Eduroam's RADIUS configuration creates a TLS-secured tunnel between your device and your home RADIUS server for the RADIUS Access Challenge.
While the local institution's RADIUS server will see who you are (i.e. your username) (they have to, in order to know whether to authenticate you locally or send you out to the Eduroam network), the actual authentication using the password is done completely inside the tunnel.
Here is a sequence diagram from the documentation:
See the Eduroam US Technical Overview for System Administrators for more details.

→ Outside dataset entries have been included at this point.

Calculated properties

Crystal; Symmetry; Case; Theory; Remark; Result
monoclinic Al4B3P7; Cm; -; PBE; doubtful; hole eff. mass (directional harmonic avg.) 0.356 m_e
tetragonal HgGeSeTe; P4/mmm; -; LDA; -; elastic Debye temperature θD 215.6 K
rhombohedral InGaAsSb; R3m; (0001) biaxial strain, ε∥ = +3%, ε⊥ = 0; LDA; -; "⟨dNN⟩ 2.636 Å; shortest As–X distance (X in the first shell) 2.628 Å; largest As–ligand distance in the first coordination shell 2.636 Å"
Sc4InN5; I4/m; +2% biaxial strain in the (001) plane; r2SCAN; -; "energy difference ΔE with respect to the unstrained lattice 10.62 meV atom⁻¹; ⟨σ∥⟩ (tension positive) 7.226 GPa"
KLiZnS2; I-4m2; -; PBEsol; -; cell volume per atom 20.0 Å^3/atom
hexagonal Co4C2AsCl; P-6m2; -; r2SCAN; -; DOS near EF (about ±0.2 eV) 0.397 states/eV per atom
half-Heusler MgCuSb; -; (001) biaxial strain, ε = +0.75%; r2SCAN; -; DOS near EF (about ±0.2 eV) 0.098 states/eV per atom
Be4SeTe3; P-4m2; -; PET-OMAD-S (machine-learned potential); -; lowest zone-center optical phonon frequency (negative if imaginary) 75.80 cm⁻¹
Computed values

We ran hybrid DFT (HSE06) on tetragonal Zn₂SnSiBi₄ [I4̄, No. 82] and found that its density of states within about 0.2 eV of the Fermi energy is 0.016 states/eV per atom.

We ran PET-OMat-S (machine-learned potential) on YSc3Sb3Te [Immm] (Immm order with 42% unlike pairs) and found that its formation energy per atom is -1.1 eV atom⁻¹.

When MnCr2SnO6 [R3] is calculated with DFT (r2SCAN), the magnetization M is 0.1 μB/atom.

We ran MACE-MPA-0 (machine-learned potential) on monoclinic Mg₂Ta₂O₇ [C2/m, No. 12] and found that its K_0 is 104 GPa.

We ran r2SCAN+D3(BJ) on hexagonal BiCl₅ [P6₃/mmc, No. 194] and found that its electron band mass is 0.27 mₑ.

When orthorhombic Nb [Cccm, No. 66] is calculated with DFT (r2SCAN), the V/N is 19 Å³ per atom. In the lab, Nb (Im-3m) shows a volume of 17.98 Å³/atom (diffraction).

We ran hybrid DFT (HSE06) on trigonal Sn₄S₇Te [P3m1, No. 156] (lattice fixed to that of W₄S₇Te) (remark: doubtful: the cells may differ in a second way, such as a distortion that only some of them made, so their differences needn't come from the stated change) and found that its calculated band gap is 0.0 eV.

When In3PAsSb [Pm] (+2% biaxial strain in the (001) plane) is calculated with PET-OMAD-S (machine-learned potential), the V/N is 30 Å³ per atom.

We ran MACE-MPA-0 (machine-learned potential) on rhombohedral Cu₂In₂SnSb [R3m, No. 160] (lattice fixed to that of Au₂In₂SnSb) and found that its elastic stiffness coefficient c44 is 10.86 GPa, its VRH Poisson's ratio is 0.365, its longitudinal wave velocity of the polycrystalline aggregate is 2.567 km s⁻¹, its S-wave velocity of the polycrystalline material is 1.184 km s⁻¹ and its elastic Debye temperature θ_D is 134.1 K.

When monoclinic Y₆ScBN₈ [P2/m, No. 10] is calculated with DFT (r2SCAN), the electron band mass is 0.24 mₑ.

We ran LAK on W [Pm-3n] (+1% uniaxial strain along [111]) (remark: doubtful: the k-mesh, or the interpolation on it, may be too coarse) and found that its density of states within about 0.2 eV of the Fermi energy is 0.293 states/eV per atom.

When rhombohedral VIn₃O₆ [R3, No. 146] (moments aligned ferromagnetically) is calculated with DFT (r2SCAN), the spin polarization near E_F is 97.18 % and the largest on-site spin moment is 1.811 μ_B.

When cubic IrIn₂ [Fm3̄m, No. 225] (lattice fixed to that of IrPb₂) is calculated with BLYP, the elastic stiffness coefficient c44 is 18.33 GPa, the VRH Poisson's ratio is 0.229, the longitudinal wave velocity of the polycrystalline aggregate is 2.542 km s⁻¹, the S-wave velocity of the polycrystalline material is 1.508 km s⁻¹ and the elastic Debye temperature θ_D is 165.4 K.

We ran DFT-PBEsol on CaGe3Te4 [Pm] and found that its median of the optical transition energies is 1.503 eV.

We ran WC on trigonal Co₆N [P3̄1m, No. 162] (spin-paired calculation) and found that its density of states within about 0.2 eV of the Fermi energy is 2.449 states/eV per atom.

When trigonal Zn₂Al₂S₂Se₃ [P3̄m1, No. 164] is calculated with DFT (LDA), the K_0 is 54 GPa.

NOTE: The RADIUS standard does allow you to specify a separate "outer identity" that the local server sees which is different from the one that you actually use for authentication. However, that is typically left unset by default. If you want to anonymize your username, Eduroam allows you to change the outer identity to anonymous@realm
where realm
is your university's domain.
If you set an outer identity, the local institution's RADIUS server uses the realm
portion to determine where to send the request. While the local institution may be able to log the user
portion of the outer identity, they do not use it for the authentication. Therefore, it is technically possible for someone else to pretend to be you to the local institution while still authenticating as themselves to their home institution. However, if the two institutions compare their RADIUS server logs, they will easily discover that the other person is pretending to be you. There is no way to hide such things as malicious or criminal activity as long as both institutions are logging access to their servers (which I know that at least some Eduroam institutions are doing).
Additionally, the realm
of the outer identity must be the correct one for your institution in order for the authentication to succeed, so there is no way to pretend that you are from a different institution.